Dante Alighieri’s most famous work is the Divine Comedy, a huge poem you often hear about. But from 1302 to 1305, during his time away from home, he put together another significant book sharing his opinions on Italians from different areas and the local dialects they spoke.

He called it De Vulgari Eloquentia, translating to On Eloquence in the Vernacular, and he wrote the whole thing in Latin, even though the book was all about promoting everyday Italian. Dante basically argued that common Italian should be viewed as equal to Latin for proper literary pieces, which went against the grain back then since Latin was the default for anything serious. He also added in some rough generalizations about people from those parts of Italy. A Reddit user named Trail_of_Tears-T_T mapped out these medieval judgments.

Stereotypes of Italians, by Dante

Romans: Ugly People, Ugly Speech

Dante was expelled from Florence in 1302. He spent years traveling in Italy after that, hearing how people spoke in different regions. Rome got his harshest opening attack. Romans should be first for “eradication or extirpation.” Their language was “not language, indeed, but rather squalid speech.”

Their appearance? “The most lurid of all other peoples” with “ugly manners and appearances.”

Sardinians: Not Even Human

Sardinia got the worst treatment. Dante excluded them entirely from being Italian, writing they “are not Italians, but are associated with Italians.” Then he compared them to animals: they “alone appear to lack a language of their own and imitate grammar like monkeys imitate humans.”

Florence: Home Full of Demonic Wolves

Now it gets personal. Dante missed Florence desperately. He wrote about his longing for home throughout his life. But in this book, he called Florentines “spawn of Satan” and compared them to “wolves (rapacious and greedy).”

The florin, Florence’s gold coin, was the “ruin of Christendom” because it “transformed the shepherd into a wolf.” Florentine women were “unchaste and corrupt.” The people were “overly ambitious and inconstant.”

Pisa: Death by Drowning

Pisans were “the vilest of peoples.” Dante got mad that nobody had destroyed them yet. Then he wrote that he wished the islands of Caprara and Gorgona would move and “build a hedge across the Arno’s mouth, so that it may flood and kill you all.”

Men Sounded Like Women, Women Sounded Like Men

Dante had odd observations about gender and speech. In Romagna, men’s voices were so soft and feminine that you’d think “a man is mistaken for a woman, even if he speaks with a manly voice.”

Venice had the reverse problem. Women there spoke so rough and masculine that their voices would “lead you to doubt, reader, that she is a man.”

Sicily: Fallen from Greatness

Sicily used to matter for Italian poetry. Frederick II’s court there had produced the Sicilian School, which influenced early Italian literature.
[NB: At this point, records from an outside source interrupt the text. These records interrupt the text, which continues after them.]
Simulation summary

1. cubic RhAl (Pm-3m), random substitution of rhodium by aluminum, 11.8 per 100 lattice sites, or 24% of the Rh sites: r2SCAN on PBEsol geometries (remark: a cell changed shape, which a film might not allow) density of states at the Fermi level 0.35 states/(eV atom)
2. hexagonal WC (P-6m2), free-standing wire, 0.85 nm across and running along [2-1-10],, 16 atoms per repeat, as W8C8: PBEsol on rescaled r2SCAN geometries (remark: functionals differ widely on its moments; its moments gain little, and may vanish with more k-points) density of states at the Fermi level 0.558 states/(eV atom)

## amorphous SiO2, reaction Si-O + HF → Si-F + H-O of one molecule with one Si-O bond, at one 1.63 Å bond picked as typical, with the attacked Si bonded to 4 O, and the leaving O to 2 Si at an angle of 128° to the bond
PBE0-D3(BJ) on r2SCAN+rVV10 geometries results
remark: a learned potential made the glass
computed zone-centre energy gap of the cell prior to the molecule's arrival: 8.24 eV
computed HOMO–LUMO gap of the reactant-complex cell at Γ: 8.25 eV
computed Γ-point band gap of the cell at the transition state: 8.21 eV
computed supercell band gap at Γ in the product state: 8.18 eV

## substitutional nitrogen impurity (N_O) in amorphous InGaZnO<sub>4</sub> prepared by melt quenching at 270 K/ps, original local environment of the O site: 1 Ga at 1.83 Å, 1 Zn at 2.02 Å, 2 In at 2.14 and 2.21 Å
HSE06 results
remark: a learned potential made the glass; not checked against measurements, and a related check on crystals missed; a single hole may be bound too weakly; one site in one model
effective electron correlation energy (U): -0.03 eV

But Dante saw only decline and corruption.

Sicilians were now “cruel, hypocritical and avaricious.” Their once-proud leaders “behave like plebeians and not like great men.” He mocked their pretensions to past glory.

Everyone Else Gets Roasted Too

Apulia had an “abhorrent language.” Tuscans were “insane, arrogant.” Genoa’s language was “Z” (nobody knows what this means). Northern areas like Lombardy, Turin, and Trent were “mixed with foreigners” with “impure language.”

Bologna alone got a compliment: “the most beautiful language in Italy.” One region out of fourteen.

So What Was the Point?

De Vulgari Eloquentia had a bigger purpose. In the 1300s, serious writers used Latin. Italian dialects were for everyday speech, not literature. Dante thought this was wrong. Italian could work just as well.

The book had ambitious plans. Dante wanted to analyze the origin and philosophy of vernacular language, which he saw as something that evolved rather than stayed static. He planned four books total but abandoned the work mid-sentence in the second book.

The first book examined the relationship between Latin and vernacular languages while searching for an “illustrious” vernacular in Italian regions. That’s where all the regional insults live. The second book analyzed the structure of the canto (song), a literary form developed by the Sicilian School of poetry.

He wrote this while traveling as an exile after getting kicked out of Florence in 1302. Hearing dialects across Italy gave him material. Being furious probably sharpened his criticism.